Two challenges thus arise: how to best empirically compute reliability and how to best account for unreliability in analyses. McNeish (2018) offers a recent comprehensive review of the first question. Historically, coefficient alpha (or “Cronbach’s Alpha”) has become the standard empirical measure of reliability in the social and health sciences. However, alpha is based on several strict and untenable assumptions that often drive down the estimated value such that coefficient alpha is often viewed as a “lower bound” reliability estimate. Other methods of estimation exist (e.g., Omega, coefficient H, Greatest Lower Bound) but each of these is associated with certain limitations. Further, all of these are associated with a classical test theory approach in which there is a single reliability estimate across the range of scale scores. In contrast, axiomatic approaches such as IRT expand this conceptualization such that reliability depends in part on the underlying score itself (e.g., Thissen & Wainer, 2001, pp. 1178-119). For example, reliability decreases with extreme scores at the lowest and highest parts of the latent trait distribution, and these differences are not reflected within the CTT framework.

Regardless of how it is computed, the second issue remains: how to account for imperfect reliability in subsequent analysis. The ideal option is to move from a manifest variable model to a latent variable model (e.g., Bollen, 2002). Here, multiple-indicator latent factors are defined in place of a mean or sum score. This allows for the estimation of measurement error and the separation of true score variability from error variability. Latent variables add complexity to any model and thus an informed decision is needed as to the relative gains achieved relative to the loss of parsimony. When it is not possible to simultaneously estimate a full latent variable model, an alternative is to try to adjust for unreliability in scale scores when conducting the path analysis. Various options for correcting for unreliability have been proposed in the literature, and this remains an active area of research (e.g., Devlieger, 2019).

Returning to the question about the reviewer’s criticism, it is true that simply reporting coefficient alpha values with an unsupported subjective judgment that the obtained values are “adequate” does not address the complexity of the issues at hand. First, it is helpful to consider whether coefficient alpha is the optimal method of reliability estimation or if there are other better options available. Second, if reliability estimates are less than 1.0, it should be communicated to the reader exactly what implications this has on subsequent modeling and inferential tests. Finally, if scales are determined to have meaningful levels of unreliability (whatever that is judged to be), then expanding the modeling framework to include multiple-indicator latent factors should be closely considered.

References

Bandalos, D. L. (2018).

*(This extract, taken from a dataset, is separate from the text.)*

r2SCAN predicts that monoclinic Zn8Si18O41(BO3)2 [#5] has a modulus of rigidity (G) of 33 GPa and a modulus of elasticity of 79 GPa.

Measurement theory and applications for the social sciences. Guilford Publications.

Bollen, K. A. (1989). Structural Equations with Latent Variables. John Wiley New York.

Bollen, K. A. (2002). Latent variables in psychology and the social sciences. Annual Review of Psychology, 53, 605-634.

Bollen, K. A., & Schwing, R. C. (1987). Air pollution-mortality models: A demonstration of the effects of random measurement error. Quality and Quantity, 21, 37-48.

DeVellis, R. F. (2016). Scale development: Theory and applications (Vol. 26). Sage publications.

Devlieger, I., Talloen, W., & Rosseel, Y. (2019). New Developments in Factor Score Regression: Fit Indices and a Model Comparison Test. Educational and Psychological Measurement, 79, 1017–1037.

McNeish, D. (2018). Thanks coefficient alpha, we’ll take it from here. Psychological Methods, 23, 412-433.

Thissen, D. & Wainer, H. (Eds.). (2001). Test scoring. L. Erlbaum Associates, Publishers.